Friedrichshafen – ZF Friedrichshafen AG, through its wholly-owned subsidiary ZF International B.V. (“ZF”), announced today that it has reduced its shareholding in Haldex Aktiebolag (publ) (“Haldex” or the “Company”) to 20.11 percent of the total share capital as of today and intends to accept Knorr-Bremse AG’s (“Knorr-Bremse”) tender offer at SEK 125 in cash per share for its entire remaining stake. ZF previously held 21.67 percent in Haldex and as such is Haldex’s largest shareholder.

ZF has been and continues to be committed to creating favourable conditions for the Company and its business while protecting the interests of ZF and reducing its financial exposure. The intention to tender supports ZF’s aim of increasing stability for Haldex, its employees, and its customers.

ZF is staying true to its strategy 2025, aimed at meeting future megatrends of the industry, and will continue to invest in and expand ZF’s diverse product portfolio in the future.

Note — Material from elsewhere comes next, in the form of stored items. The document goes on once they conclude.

Estimates from a network trained on simulations for possibly hypothetical materials (not calculations)

SiAlTiOxNy glass (Si:Al:Ti = 71:22:7, O:N = 65:35)
functional: ML-r2SCAN
remark: a learned potential made the glass
formation energy: -2.23 eV/atom

Hg2Sb10Se6S5 [Pna21], Sn on Sb's site
functional: an ML model of the study of a defect (r²SCAN+rVV10, against HSE06's band edges)
remark: further charges may be stable
defect's formation energy in mid-gap, under the growth that favours it: 0.35 eV

Mg₂Si₂AsP₃ [C2], Zn_Mg center
functional: ML-HSE06
remark: further charges may be stable
transition level above valence band (+1/0): 0.01 eV

La₀.₄₈Si₀.₄₁Al₀.₁₁O₁.₇₀₅ glass
functional: ML-r²SCAN+rVV10
remark: a learned potential made the glass
formation energy: -3.45 eV/atom

RbCuZrS₃ [Cmcm], (100) surface plane
functional: ML-r²SCAN+rVV10
ionization potential: 3.63 eV

Bi2NiOsO8 [P-1]
functional: ML-r²SCAN+U
estimated band gap: 0.00 eV

Ag₂CO₃ [P6₃22]
functional: ML-r2SCAN
estimated band gap: 0.90 eV

Nd₄Rh₇Ge₆ [Im-3m]
functional: ML-r2SCAN
resistivity at 300 K: 64 μΩ cm

film of a-Er₀.₆Ga₀.₄O₁.₅ on Si
functional: ML-r²SCAN with hybrid band edges
remark: a learned potential made the glass; this method failed a lab check; 4f levels left out
electron barrier: 0.95 eV

Amm2 BaTiO3(010) on R-3m Bi2Te3(0001)
functional: ML-r²SCAN+rVV10 with HSE06 band edges
valence offset (film less substrate): -1.74 eV

P-3m1 CaZn₂As₂(10-11)/Fm-3m Rb₂SnCl₆(100) junction
functional: ML-r²SCAN+rVV10 with HSE06 band edges
valence offset (film less substrate): 3.65 eV

β-Al₀.₂₅In₀.₂₅Ga₁.₅O₃/β-Al₁.₂₅In₀.₅Ga₀.₂₅O₃ interface (substrate: β-Al₀.₂₅Ga₁.₇₅O₃(001))
functional: an ML model of a dielectric-dependent hybrid+SOC
remark: this method failed a lab check
hole barrier from the first layer into the second: 0.11 eV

Values estimated by a neural network:

When a cubic InP(110)/tetragonal CaHI(001) stack is calculated with ML-r²SCAN+rVV10 with HSE06 band edges, the VBM of InP relative to CaHI is 1.33 eV.

When a tetragonal RbAlF₄(001)/orthorhombic Cu₃PSe₄(110) stack is calculated with ML-r²SCAN+rVV10 with HSE06 band edges, the VBM of RbAlF₄ relative to Cu₃PSe₄ is -2.75 eV.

Estimates, from a fitted model

Chapter 3 focuses on R-3 AlSnTe3, with an ML-estimated lattice part of the thermal conductivity of 0.69 W/(m K).
Reminder to self: ML-estimated elastic modulus E of Ce3Ni2Ga2N3 [I4/mmm] = 283 GPa.
BaSi3 (P6_3/mmc) (ML-estimated enthalpy of formation ΔH_f: -0.31 eV/atom)
Li2Ho2Dy6Ge8Co3 features an ML-estimated atomic volume of 20.0 Å^3.
Summary
PbK2W2O7
ML-estimated dielectric constant: 33.6
So the ML-estimated unit-cell parameter a of KTeSi2O7 (P4/mbm) is 6.9 ångströms.
Reminder to self: ML-estimated Debye θ of CoSi0.19P0.81 = 539 K.
Likewise, YbCd2Bi2 possesses an ML-estimated phonon thermal conductivity of 1.1 W/(m K).
-- ML-estimated bandgap of Rh0.96Co0.04F3 is 2.68 eV
What's the ML-estimated band gap of GaAg0.9Au0.1Se2? It's 1.94 eV.
Example 2.3. LiCuBiP2O8 has an ML-estimated mean atomic volume of 12.30 Å³.
Right, the ML-estimated thermal conductivity of Ga0.98Fe0.02Br3 is 1.94 W m⁻¹ K⁻¹.
Meanwhile, the ML-estimated band gap of TlMgCl3 is 6.01 electron volts.
Room-temperature ML-estimated shear modulus μ of Cu2SbO3(AsO4): 29.1 GPa
Gd3BWS6.3O2.7 (P63) -> ML-estimated band gap E_g: 2.04 electronvolts
Actually the ML-estimated band gap of Ba3Dy2P3.9As0.1S16 is 3.46 eV.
Estimates from a network trained on simulations.

We ran ML-r2SCAN on KEu₆Si₃Ag₆Au₂₀ (space group No. 10) and found that its plasma frequency ωp is 3.13 eV.

We ran ML-r2SCAN on Sc₈Al₁₂Ga₃Si (space group No. 194) and found that its plasma frequency ωp is 2.65 eV.

We ran ML-r2SCAN+rVV10, from the Fermi surface on Pd₂Te₃ (space group No. 166) and found that its average plasma frequency ωp is 4.90 eV.

We ran ML-r2SCAN on Ag₅Zn₂Co₂ (space group No. 2) and found that its plasma frequency ωp is 5.27 eV.

When ScPd₇Au₄ (space group No. 2) is calculated with ML-r2SCAN, the plasma frequency ωp is 4.13 eV.

When La₅TaS₄ (space group No. 139) is calculated with ML-r2SCAN+rVV10, the plasma frequency ωp is 3.23 eV.

When Ba4GaNi12Pd3 (space group P-1) is calculated with ML-r2SCAN, the plasma frequency ωp is 1.90 eV.

We ran ML-r2SCAN on SrNiY₃ (space group No. 107) and found that its plasma frequency ωp is 2.01 eV.

We ran ML-r2SCAN on AuGe₁₃Si₁₇As (space group No. 127) and found that its plasma frequency ωp is 1.41 eV.

We ran ML-r2SCAN on Ca₃PdPt₈ (space group No. 166) and found that its plasma frequency ωp is 3.69 eV.

We ran ML-r2SCAN on SnGe₂As₃ (space group No. 164) and found that its plasma frequency ωp is 6.12 eV.

When La₈CoRuPd₂ (space group No. 1) is calculated with ML-r2SCAN, the plasma frequency ωp is 1.79 eV.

{"compound": "orthorhombic Ca3BGa", "space_group": "#63", "method": "ML-DFT (r2SCAN)", "interband ε2 averaged over 800–2500 nm": 25.6}
{"compound": "Zr6Ni7Ga16", "space_group": "Fm-3m", "method": "ML-DFT (r2SCAN)", "elastic stiffness C12 [GPa]": 101}
{"compound": "orthorhombic Zn2SnO4F2", "space_group": "#62", "system": "300 K", "method": "ML-DFT (r2SCAN)", "ω at 90% κph accumulation [1/cm]": 144}
{"compound": "tetragonal AuBr", "space_group": "#119", "method": "ML-r2SCAN + SOC", "k-linear conduction-band spin-splitting coefficient [eV Å]": 0.1898}
{"compound": "triclinic Mg2Ni2OF6", "space_group": "#2", "method": "ML-r2SCAN+U and HSE06", "n_max − n_min": 0.051}
{"compound": "trigonal La4ZrSi2I3O", "space_group": "#164", "method": "ML-r2SCAN+rVV10", "K/G": 1.72}
{"compound": "Ge86N14 glass", "method": "ML-DFT (r2SCAN)", "remark": "a learned potential made the glass", "average bond length d_avg [Å]": 2.428}
{"compound": "tetragonal LaNiAl6", "space_group": "#123", "method": "ML-DFT (r2SCAN)", "Im ε_inter at ħω = 0.75 eV": 43.1}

# Learned estimates of DFT results (not simulated directly)

SiBiSe3 [P21/m], (20-1) surface; ML-r2SCAN+rVV10; surface energy γ 0.19 J/m²
(11-2) triclinic Sr3InRuO6 surface [P-1]; ML-r²SCAN; surface energy γ 1.01 J/m²
Cu2SnSiS4 [Pbcn], (101) surface; ML-r²SCAN; surface energy γ 0.26 J/m²
(114) tetragonal CsLiHgSe2 surface [I-4m2]; ML-r2SCAN+rVV10; surface energy γ 0.40 J/m²
(120) orthorhombic LiInTe2 surface [Pna21]; ML-r²SCAN; surface energy γ 0.30 J/m²
(01-18) rhombohedral ordered Mg0.5Cd0.5Te0.5Se0.5 surface [R3m]; ML-r2SCAN+rVV10; surface energy γ 0.47 J/m²
(001) orthorhombic YbFe6Ga6 surface [Immm]; ML-GGA-PBEsol; surface energy γ 1.86 J/m²
CaMg7Ni16O32 [I-42m], (001) surface; ML-r2SCAN+U; surface energy γ 1.23 J/m²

Within ML-r²SCAN, the (201) face of orthorhombic Ta₅Sb [Cmmm] is found to have a surface energy γ of 2.15 J/m^2.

TiSi2(111) (Fddd) contact on ScAlN2(100) [wurtzite (11-20)] / ML-r²SCAN+rVV10 with HSE06 band edges (remark: this method failed a lab check) / n-SBH: 1.62 eV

Estimates, from a fitted model

For each compound: ML-estimated Debye characteristic temperature [K]; ML-estimated highest Raman-active frequency [cm⁻¹]; ML-estimated enthalpy of formation ΔH_f [eV/atom]; ML-estimated thermal conductivity k [W/(m K)]; ML-estimated compression modulus [GPa]
KSiAs (#129): 290 470 -0.42 3.39 36
Ru3Mo5 (#65): 405 279 0.04 23.8 280
Tl2S3: 142 386 -0.24 0.74 24
Bi2PdEu (#63): 151 144 -0.73 11.2 57
LiCrSe2: 286 311 -1.02 1.75 52
Si3CaRh: 374 402 -0.62 21.3 100
Zr2Ni0.32Fe0.68: 245 213 -0.24 8.0 100
Tl2.7Ni0.3SbSe4: 128 225 -0.31 0.347 25
RhCa2Ge3: 310 278 -0.68 14.3 65
Nb8Sn2N5: 403 590 -0.90 14.0 230
Rb(NiCs)2: 88.1 259 0.12 3.56 9
Na0.6Li0.4Cl: 338 244 -2.13 2.72 28
Ni2Zn: 392 286 -0.19 49.8 160
S0.85Se0.15: 172 469 -0.02 1.64 10
Bi7CeBa4: 142 138 -0.93 3.15 39
BrTaO4: 250 884 -1.58 2.38 46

For additional information please contact:

ZF Friedrichshafen contact for media and investors

Thomas Wenzel
Phone: +49 7541 772543
Mobile: +49 151 167 164 45
Email: thomas.wenzel@zf.com
www.zf.com

Contact for German media and additional contact for investors

CNC - Communications & Network Consulting
Knut Engelmann
Mobile: +49 174 234 2808
Email: knut.engelmann@cnc-communications.com

Contact for Swedish media and investors

Fogel & Partners
Anders Fogel
Mobile: +46 722 044 750
Email: anders.fogel@fogelpartners.se

IMPORTANT INFORMATION

Forward-looking statements

Statements in this press release relating to future status or circumstances, including statements regarding future performance, growth and other trend projections as well as benefits of the Offer, are forward-looking statements. Forward-looking statements may generally, but not always, be identified by the fact that they do not relate strictly to historical or current facts and include, without limitation, words such as “may,” “will,” “expects,” “believes,” “anticipates,” “plans,” “intends,” “estimates,” “projects,” “targets,” “forecasts,” “seeks,” “could,” or the negative of such terms, and other variations on such terms or comparable terminology. Forward-looking statements include, but are not limited to, statements about the expected future business of Haldex resulting from and following the Offer by Knorr-Bremse. By their nature, forward-looking statements involve risk and uncertainty because they relate to events and depend on circumstances that will occur in the future. There can be no assurance that actual results will not differ materially from those expressed or implied by these forward-looking statements due to many factors, many of which are outside the control of ZF and Haldex, including but not limited to the effect of changes in general economic conditions, the level of interest rates, fluctuations in product demand, competition, technological change, employee relations, planning and property regulations, natural disasters and the potential need for increased capital expenditure (such as resulting from increased demand, new business opportunities and deployment of new technologies). Any such forward-looking statements speak only as of the date on which they are made and neither ZF nor Haldex has (or undertakes) any obligation to update or revise any of them, whether as a result of new information, future events or otherwise, except for in accordance with applicable laws and regulations.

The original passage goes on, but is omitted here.